Merging User Data with features created form the Apple Health¶

We did a survey of all our users to understand their Activities, Profession, City, Sex, Eating Habits, etc and create a better Healthy Analysis System.

We wish to merge features such as:

Step Count
Distance of walking or running
Sleep analysis

In [16]:

user_information = pd.read_csv("all_users.csv", delimiter = ',')

In [17]:

user_information.head(5)

Out[17]:

	id	Name	Age	Sex	Profession	Nationality	City	Running	Swimming	Gymming	Commute	Commute_Time	Veg	Non_Veg
0	1	Bhavya Sharma	23	Male	Student	Indian	Pittsburgh	0	0	1	Walk	10	1	0
1	2	Ayush Jain	25	Male	Student	Indian	Pittsburgh	0	0	1	Walk	10	0	1
2	3	Rohan Panikkar	26	Male	Student	Indian	Pittsburgh	0	0	0	Walk	20	0	1
3	4	Om Khard	24	Male	Freelance Editor	Indian	Mumbai	1	1	1	Bus	60	1	1
4	5	Vidushi Dikshit	24	Female	Software Engineer	Indian	Kansas	0	0	1	Car	45	0	1

In [18]:

# renaming columns
steps_analysis_life_time_avg.rename(columns={"avg": "steps"}, inplace = True)
distance_analysis_life_time_avg.rename(columns={"avg": "distance"}, inplace = True)
sleep_analysis_life_time_avg.rename(columns={"avg": "sleep"}, inplace = True)

In [19]:

merged = pd.merge(user_information, steps_analysis_life_time_avg, on='id', how='left')
merged = pd.merge(merged, distance_analysis_life_time_avg, on='id', how='left')
merged = pd.merge(merged, sleep_analysis_life_time_avg, on='id', how='left')

In [20]:

merged.head(5)

Out[20]:

	id	Name	Age	Sex	Profession	Nationality	City	Running	Swimming	Gymming	Commute	Commute_Time	Veg	Non_Veg	steps	distance	sleep
0	1	Bhavya Sharma	23	Male	Student	Indian	Pittsburgh	0	0	1	Walk	10	1	0	5073.455556	2.183262	0.000000
1	2	Ayush Jain	25	Male	Student	Indian	Pittsburgh	0	0	1	Walk	10	0	1	6606.426190	4.100364	4.130765
2	3	Rohan Panikkar	26	Male	Student	Indian	Pittsburgh	0	0	0	Walk	20	0	1	8978.688889	3.759584	3.579188
3	4	Om Khard	24	Male	Freelance Editor	Indian	Mumbai	1	1	1	Bus	60	1	1	3232.273333	2.027935	0.000000
4	5	Vidushi Dikshit	24	Female	Software Engineer	Indian	Kansas	0	0	1	Car	45	0	1	4884.705208	2.102282	0.000000

Exploratory Data Analysis¶

We will not look at patterns and relationships for different sub-groups of data for example:

Patterns by Nationality
Eating Habits - Veg or Non-Veg
Patterns by Hobbies
Patterns by Activity

In [21]:

# Lets look at the pairplots first to derive relationships between attributes in our users
pairplot = merged.drop((['id','Name']),axis=1)

g = sns.pairplot(pairplot, hue = 'Nationality')

Univariate Plots¶

The univariate plots are helpful to undertand the distrbution of our features

In [22]:

pairplot.hist()
plt.show()

Density Plots¶

We also did Density plots to understand the distributions better according to density

In [23]:

pairplot.plot(kind='density', subplots=True, layout=(4,3), sharex=False)
plt.show()

Correlation Matrix Plot¶

From the correlation matrix, we can see that Swimming and Cycling are Highly Correlated (Negatively).
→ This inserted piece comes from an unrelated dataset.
Calculated properties

GGA-PBE predicts that a sheet of Hf3Se2S3Te has a mean nearest-neighbour distance of 2.613 angstrom, an out-of-plane distance between the outermost atoms of 3.483 angstrom, a unit cell dimension a of 6.468 angstrom, a b-axis lattice constant of 11.22 angstrom, a mean Se–neighbor distance (3 nearest neighbors) of 2.688 angstrom and a mean S–neighbor distance (3 nearest neighbors) of 2.547 angstrom. GGA-PBE gives antifluorite Be2B (111) (10.6 Å thick) a mean nearest-neighbour distance of 1.952 angstrom, a film thickness (nucleus to nucleus) of 8.848 angstrom and a minimum nearest-neighbour distance of 1.926 angstrom. GGA-PBEsol gives hexagonal In2CO (11-20) in P-6m2 (5.8 Å thick) a mean nearest-neighbour distance of 2.175 angstrom, a film thickness (nucleus to nucleus) of 4.215 angstrom and a minimum nearest-neighbour distance of 2.135 angstrom. GGA-PBEsol predicts that cubic Cu4OSe (110) in P-43m (13.2 Å thick) has a mean nearest-neighbour distance of 1.968 angstrom, a film thickness (nucleus to nucleus) of 9.851 angstrom and a minimum nearest-neighbour distance of 1.846 angstrom. GGA-PBEsol predicts that orthorhombic PtPb4 (001) in Ccce (10.0 Å thick) has a mean nearest-neighbour distance of 2.770 angstrom, a film thickness (nucleus to nucleus) of 8.882 angstrom and a minimum nearest-neighbour distance of 2.709 angstrom. GGA-PBEsol gives beta-SnTe (001) (15.7 Å thick) a mean nearest-neighbour distance of 3.022 angstrom, a film thickness (nucleus to nucleus) of 12.50 angstrom and a minimum nearest-neighbour distance of 2.965 angstrom. r2SCAN+D3(BJ) predicts that a sheet of 4H-PbI2 (3-layer stack) has a mean nearest-neighbour distance of 3.243 angstrom, an out-of-plane distance between the outermost atoms of 18.01 angstrom and a mean interlayer d-spacing of 7.125 angstrom. GGA-PBEsol gives the (001) surface of ZrRuP in Pnma (14.6 Å film) a mean nearest-neighbour distance of 2.475 angstrom, a film thickness (nucleus to nucleus) of 13.34 angstrom and a minimum nearest-neighbour distance of 2.321 angstrom. PBE+D3(BJ) predicts that a sheet of 2H-WSSe (3-layer stack) has a mean nearest-neighbour distance of 2.453 angstrom, an out-of-plane distance between the outermost atoms of 15.76 angstrom and a mean interlayer d-spacing of 6.250 angstrom. GGA-PBEsol predicts that monoclinic GeSiO4 (001) in P21 (21.1 Å thick) has a mean nearest-neighbour distance of 1.666 angstrom, a film thickness (nucleus to nucleus) of 20.67 angstrom and a minimum nearest-neighbour distance of 1.630 angstrom. GGA-PBE gives orthorhombic PtGe (001) (12.3 Å thick) a mean nearest-neighbour distance of 2.511 angstrom, a film thickness (nucleus to nucleus) of 11.43 angstrom and a minimum nearest-neighbour distance of 2.473 angstrom. GGA-PBEsol gives a (110) film of NaBi (about 12 Å thick ({100} on the underlying cubic axes), with Cd for the outermost Na) a mean nearest-neighbour distance of 3.348 angstrom, an out-of-plane distance between the outermost atoms of 9.568 angstrom and a distance from a substituted site to the nearest host atom in the film of 3.326 angstrom. GGA-PBEsol predicts that the (10-10) surface of RuNi in R-3m (6.0 Å film) has a mean nearest-neighbour distance of 2.469 angstrom, a film thickness (nucleus to nucleus) of 5.016 angstrom and a minimum nearest-neighbour distance of 2.406 angstrom. r²SCAN predicts that cubic GaSb (110) (13.0 Å thick) has a mean nearest-neighbour distance of 2.645 angstrom, a film thickness (nucleus to nucleus) of 11.40 angstrom and a minimum nearest-neighbour distance of 2.629 angstrom. r²SCAN gives monoclinic CdBiS2Br (010) in C2/m (6.0 Å thick) a mean nearest-neighbour distance of 2.609 angstrom, a film thickness (nucleus to nucleus) of 4.157 angstrom and a minimum nearest-neighbour distance of 2.437 angstrom. GGA-PBEsol predicts that the (11-20) surface of ScTaC2 in R-3m (9.5 Å film) has a mean nearest-neighbour distance of 2.132 angstrom, a film thickness (nucleus to nucleus) of 7.885 angstrom and a minimum nearest-neighbour distance of 2.039 angstrom. DFT-LDA gives rock-salt PbS (001) (14.6 Å thick) a mean nearest-neighbour distance of 2.797 angstrom, a film thickness (nucleus to nucleus) of 11.49 angstrom and a minimum nearest-neighbour distance of 2.763 angstrom. GGA-PBEsol predicts that orthorhombic IrPd2 (010) in Cmmm (11.6 Å thick) has a mean nearest-neighbour distance of 2.670 angstrom, a film thickness (nucleus to nucleus) of 9.801 angstrom and a minimum nearest-neighbour distance of 2.638 angstrom. GGA-PBE predicts that the (111) surface of bcc Fe in Im-3m (4.9 Å film) (remark: doubtful) has a mean nearest-neighbour distance of 2.412 angstrom. r2SCAN+D3(BJ) predicts that a sheet of monoclinic Mo2ReS3Se3 in Cm (2-layer stack) has a mean nearest-neighbour distance of 2.426 angstrom, an out-of-plane distance between the outermost atoms of 9.649 angstrom and a mean interlayer d-spacing of 6.302 angstrom. GGA-PBE gives the (11-20) surface of ZrTiInN in P-6m2 (4.8 Å film) a mean nearest-neighbour distance of 2.286 angstrom, a film thickness (nucleus to nucleus) of 3.437 angstrom and a minimum nearest-neighbour distance of 1.943 angstrom. GGA-PBEsol gives orthorhombic RuNi3 (100) in Pmmn (8.2 Å thick) a mean nearest-neighbour distance of 2.458 angstrom, a film thickness (nucleus to nucleus) of 6.102 angstrom and a minimum nearest-neighbour distance of 2.436 angstrom. GGA-PBEsol predicts that orthorhombic CrB4 (110) in Immm (7.3 Å thick) has a mean nearest-neighbour distance of 1.768 angstrom, a film thickness (nucleus to nucleus) of 5.551 angstrom and a minimum nearest-neighbour distance of 1.641 angstrom. GGA-PBE gives orthorhombic FePd3 (110) in Pmmm (8.9 Å thick) a mean nearest-neighbour distance of 2.650 angstrom, a film thickness (nucleus to nucleus) of 6.790 angstrom and a minimum nearest-neighbour distance of 2.578 angstrom. GGA-PBEsol predicts that orthorhombic Si2CGe (100) in Pmn21 (6.7 Å thick) has a mean nearest-neighbour distance of 1.981 angstrom, a film thickness (nucleus to nucleus) of 6.203 angstrom and a minimum nearest-neighbour distance of 1.808 angstrom. GGA-PBE predicts that rhombohedral ZrTiC2 (11-20) in R-3m (4.8 Å thick) has a mean nearest-neighbour distance of 2.173 angstrom, a film thickness (nucleus to nucleus) of 3.139 angstrom and a minimum nearest-neighbour distance of 2.132 angstrom. GGA-PBE gives tetragonal PdSi (001) in P4/nmm (15.1 Å thick) a mean nearest-neighbour distance of 2.468 angstrom, a film thickness (nucleus to nucleus) of 13.26 angstrom and a minimum nearest-neighbour distance of 2.392 angstrom. GGA-PBE predicts that the (100) surface of TaNbO5 in Pmn21 (9.6 Å film) has a mean nearest-neighbour distance of 1.880 angstrom, a film thickness (nucleus to nucleus) of 8.683 angstrom and a minimum nearest-neighbour distance of 1.787 angstrom. GGA-PBEsol predicts that B1 CdO (001) (9.4 Å thick) has a mean nearest-neighbour distance of 2.344 angstrom, a film thickness (nucleus to nucleus) of 7.062 angstrom and a minimum nearest-neighbour distance of 2.336 angstrom. r2SCAN+D3(BJ) gives a sheet of vulcanite CuTe (thickness 1 layer) a mean nearest-neighbour distance of 2.586 angstrom, an out-of-plane distance between the outermost atoms of 3.828 angstrom, a unit cell dimension a of 3.256 angstrom and a b-axis lattice constant of 3.935 angstrom. r2SCAN+D3(BJ) predicts that a sheet of monoclinic Bi2InSbTe6 in Pm (thickness 1 layer) has a mean nearest-neighbour distance of 2.996 angstrom, an out-of-plane distance between the outermost atoms of 7.436 angstrom, a unit cell dimension a of 4.317 angstrom and a b-axis lattice constant of 7.481 angstrom. GGA-PBE gives the (110) surface of zinc-blende AlAs in F-43m (10.1 Å film) a mean nearest-neighbour distance of 2.465 angstrom, a film thickness (nucleus to nucleus) of 8.554 angstrom and a minimum nearest-neighbour distance of 2.444 angstrom.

Also age and profession are positively correlated. This could help us in grouping users to understand their patterns

In [25]:

correlations = pairplot.corr()
# plot correlation matrix
fig = plt.figure()
fig.set_size_inches(30, 15)
ax = fig.add_subplot(111)
cax = ax.matshow(correlations, vmin=-1, vmax=1)
fig.colorbar(cax)
ticks = np.arange(0,11,1)
ax.set_xticks(ticks)
ax.set_yticks(ticks)
ax.set_xticklabels(pairplot.columns.tolist())
ax.set_yticklabels(pairplot.columns.tolist())
plt.show()

Model : Unsupervised Learning¶

We decided to use Unsupervised learning because we do not have any Ground Truth data available. The motivation behind using unsupervised learning is to understand patterns of User health behaviour and recommend them useful insights to help them self-reflect and improve to healthier living patterns

We will be using KMeans clustering to perform our Unsupervised learning

In [26]:

from sklearn.cluster import KMeans
from sklearn.preprocessing import StandardScaler

One Hot Encoding¶

In [27]:

merged['Profession']=merged['Profession'].apply(lambda x:x.replace(' ','_'))
merged['City']=merged['City'].apply(lambda x:x.replace(' ','_'))
merged.drop((['id','Name']),axis=1,inplace=True)

In [28]:

def one_hot(df, list_var):
    list_df = pd.get_dummies(df[list_var])
    df = pd.concat([df,list_df],axis=1) 
    return df

In [29]:

def get_object_type(df):
    cat_col = []
    for col in df.columns:
        if df[col].dtype == 'object':
            cat_col.append(col)
    return cat_col

In [30]:

cat_col = get_object_type(pairplot)
clean_cat_col= []
for col in cat_col:
    if col != 'steps' and col != 'steps':
        clean_cat_col.append(col)

merged_clean = one_hot(merged,clean_cat_col)

In [31]:

merged_clean.drop((['Sex','Profession','Nationality','City','Commute']),axis=1,inplace=True)
merged_clean.head()

Out[31]:

	Age	Running	Swimming	Gymming	Commute_Time	Veg	Non_Veg	steps	distance	...	City_Kansas	City_Mumbai	City_Pittsburgh	Commute_Bus	Commute_Car	Commute_Walk
0	23	0	0	1	10	1	0	5073.455556	2.183262	...	0	0	1	0	0	1
1	25	0	0	1	10	0	1	6606.426190	4.100364	...	0	0	1	0	0	1
2	26	0	0	0	20	0	1	8978.688889	3.759584	...	0	0	1	0	0	1
3	24	1	1	1	60	1	1	3232.273333	2.027935	...	0	1	0	1	0	0
4	24	0	0	1	45	0	1	4884.705208	2.102282	...	1	0	0	0	1	0

5 rows × 32 columns

In [32]:

#change the object data type of categorical data
def change_dtype(df,numeric_names,to_type):
    """
    input:
        df (dataframe): input dataframe
        numeric_names (list): names of numeric data
        to_type (str): target type. 'category', 'str', 'bool'
    
    """
    numeric_col = numeric_names
    categorical_col = list(df.columns.difference(numeric_col))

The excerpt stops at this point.